Ms Mukhim, who was at home at the time of the attack, is a prominent social activist. She was awarded the Padma Shri, India’s fourth highest civilian honour, in 2000 for her work in the fields of social justice and women's empowerment. She posted a picture of the bomb on Facebook expressing her shock. “Those who did this ugly deed need to be arrested. I heard the explosion and saw the flames rising. It’s a terrible feeling,” she wrote.
“While journalists across the country have faced attacks in the last few years, the states of the North-east are particularly perilous. Just last year, two journalists were killed in Tripura,” said the Indian website Scroll.

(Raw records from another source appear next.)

First-principles data

Within PET-OMat-S+D3(BJ) (machine-learned potential), Hg2Cd4SeSTe4 (C222, No. 21) (+0.5% biaxial strain in the (001) plane) is found to have a strain energy of 0.182 meV per atom and a half-trace of the in-plane stress tensor (compression negative) of 0.179 GPa.
TiVSi4 (F222, No. 22) (+3% biaxial strain in the (001) plane) was studied in MACE-MPA-0 (machine-learned potential), where its strain energy equals 19.91 meV per atom and its half-trace of the in-plane stress tensor (compression negative) equals 7.472 GPa.
Within DFT-PBEsol, ordered Mg0.25Hg0.75S0.5Se0.5 (R3m, No. 160) (-2% biaxial strain in the (0001) plane) is found to have a strain energy of 6.070 meV per atom and a half-trace of the in-plane stress tensor (compression negative) of -1.804 GPa.
Within SevenNet-0+D3(BJ) (machine-learned potential), ordered Cd0.25Zn0.75O (R-3m, No. 166) (+1% biaxial strain in the (0001) plane) is found to have a strain energy of 1.709 meV per atom and a half-trace of the in-plane stress tensor (compression negative) of 2.519 GPa.
Within PET-OMat-S (machine-learned potential), Al3In4Sb2As5 (R3m, No. 160) (-0.8% biaxial strain in the (10-10) plane) is found to have a strain energy of 1.181 meV per atom and a half-trace of the in-plane stress tensor (compression negative) of -0.810 GPa.
stannite ZnCu2GeSe4 (I-42m, No. 121) (+2.25% biaxial strain in the (110) plane, other dimensions held) was studied in DFT-PBEsol, where its strain energy equals 10.29 meV per atom and its half-trace of the in-plane stress tensor (compression negative) equals 3.266 GPa.
WN (P63mc) (+1.6% biaxial strain in the (0001) plane, other dimensions held) was studied in PET-OMAD-S (machine-learned potential), where its strain energy equals 11.80 meV per atom and its half-trace of the in-plane stress tensor (compression negative) equals 11.03 GPa.
LiNbO3-type TiZnO3 (R3c, No. 161) (+1.5% shear strain between [0001] and [1-100]) was studied in rigid-ion Morse (force field), where its strain energy equals 0.674 meV per atom and its shear stress σs equals 1.422 GPa.
ordered Cd0.125Zn0.875O (P3m1, No. 156) (+1% biaxial strain in the (11-20) plane) was studied in DFT-PBEsol, where its strain energy equals 1.300 meV per atom and its half-trace of the in-plane stress tensor (compression negative) equals 1.824 GPa.
Within MACE-MPA-0 (machine-learned potential), NiFe7 (Pmmm, No. 47) (-1.5% biaxial strain in the (001) plane) is found to have a strain energy of 6.384 meV per atom and a half-trace of the in-plane stress tensor (compression negative) of -5.901 GPa.
Within DFT (r2SCAN), AlPt6Y2 (C2/m, No. 12) (+1.5% biaxial strain in the (001) plane, other dimensions held) (remark: doubtful) is found to have a strain energy of 10.05 meV per atom.
Ga7N2P5 (I-4m2, No. 119) (+2.25% uniaxial strain along [001]) was studied in GFN1-xTB (tight binding), where its strain energy equals 2.331 meV per atom and its applied uniaxial stress (σ > 0 for tension) equals 1.706 GPa.
Within DFT (r2SCAN), Ge2N2O (Cmc21, No. 36) (-0.75% uniaxial strain along [100]) is found to have a strain energy of 0.394 meV per atom and an applied uniaxial stress (σ > 0 for tension) of -1.290 GPa.
Within GFN1-xTB (tight binding), ordered GaSb0.25As0.75 (Cm, No. 8) (+3% uniaxial strain along [001]) is found to have a strain energy of 5.261 meV per atom and an applied uniaxial stress (σ > 0 for tension) of 2.222 GPa.
Within OFR2, chalcopyrite InAgSe2 (+1% biaxial strain in the (110) plane, other dimensions held) is found to have a strain energy of 1.761 meV per atom and a half-trace of the in-plane stress tensor (compression negative) of 1.139 GPa.
Within DFT (r2SCAN), AuK2Rb2Br2Cl (P2/m, No. 10) (+3.6% biaxial strain in the (001) plane, other dimensions held) is found to have a strain energy of 8.544 meV per atom and a half-trace of the in-plane stress tensor (compression negative) of 0.986 GPa.
Al10RhCuNi8 (I4/mmm, No. 139) (+4.5% biaxial strain in the (001) plane) was studied in PET-OMat-S (machine-learned potential), where its strain energy equals 21.99 meV per atom and its half-trace of the in-plane stress tensor (compression negative) equals 6.487 GPa.
Within rVV10, C6H3I2NSe3 (P-1, No. 2) (-1.5% uniaxial strain along [010]) is found to have a strain energy of 0.154 meV per atom and an applied uniaxial stress (σ > 0 for tension) of -0.183 GPa.
low-temperature monoclinic BiBaO3 (P21/c, No. 14) (+1% biaxial strain in the (001) plane) was studied in PET-OMAD-S (machine-learned potential), where its strain energy equals 2.098 meV per atom and its half-trace of the in-plane stress tensor (compression negative) equals 2.025 GPa.
Pd4SrO8 (R-3m, No. 166) (-3% biaxial strain in the (0001) plane) was studied in DFT-PBEsol, where its strain energy equals 17.12 meV per atom and its half-trace of the in-plane stress tensor (compression negative) equals -6.267 GPa.
Within MACE-MPA-0 (machine-learned potential), Zn2Cd5Se3Te4 (R3m, No. 160) (+1.12% shear strain between [1-100] and [11-20]) is found to have a strain energy of 0.209 meV per atom and a shear stress σs of 0.187 GPa.
Ni9CrSc2 (P4/mmm, No. 123) (+1% uniaxial strain along [001]) was studied in PET-OMat-S (machine-learned potential), where its strain energy equals 0.519 meV per atom and its applied uniaxial stress (σ > 0 for tension) equals 1.426 GPa.
Within DFT (r2SCAN), WNb12O33 (C2, No. 5) (+1% biaxial strain in the (100) plane, other dimensions held) is found to have a strain energy of 3.374 meV per atom and a half-trace of the in-plane stress tensor (compression negative) of 3.782 GPa.
alpha-Mg2V2O7 (P21/c) (-3% uniaxial strain along [010]) was studied in N12, where its strain energy equals 4.784 meV per atom and its applied uniaxial stress (σ > 0 for tension) equals -4.157 GPa.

India drops from 134th to 136th on 2018 World Press Freedom Index
India dropped from 136th to 138th place in the 2018 World Freedom Index. The report on India compiled by Reporters Without Borders was headlined “Deadly threat from Modi’s nationalism,” blaming Prime Minister Modi and the Hindu nationalists. The report claimed that “self-censorship is growing in the mainstream media and journalists are increasingly the targets of online smear campaigns by the most radical nationalists, who vilify them and even threaten physical reprisals”.
It added: “At least three of the journalists murdered in 2017 were targeted in connection with their work. They included the newspaper editor Gauri Lankesh, who had been the target of a hate campaign on social networks. Three other journalists were killed for their professional activity in March 2018. Prosecutions are also used to gag journalists who are overly critical of the government, with some prosecutors invoking Section 124a of the penal code, under which ‘sedition’ is punishable by life imprisonment. No journalist has so far been convicted of sedition but the threat encourages self-censorship. Coverage of regions that the authorities regard as sensitive, such as Kashmir, continues to be very difficult. Foreign reporters are barred from the region and the Internet is often disconnected there. When not detained, Kashmiri journalists working for local media outlets are often the targets of violence by soldiers acting with the central government’s tacit consent.”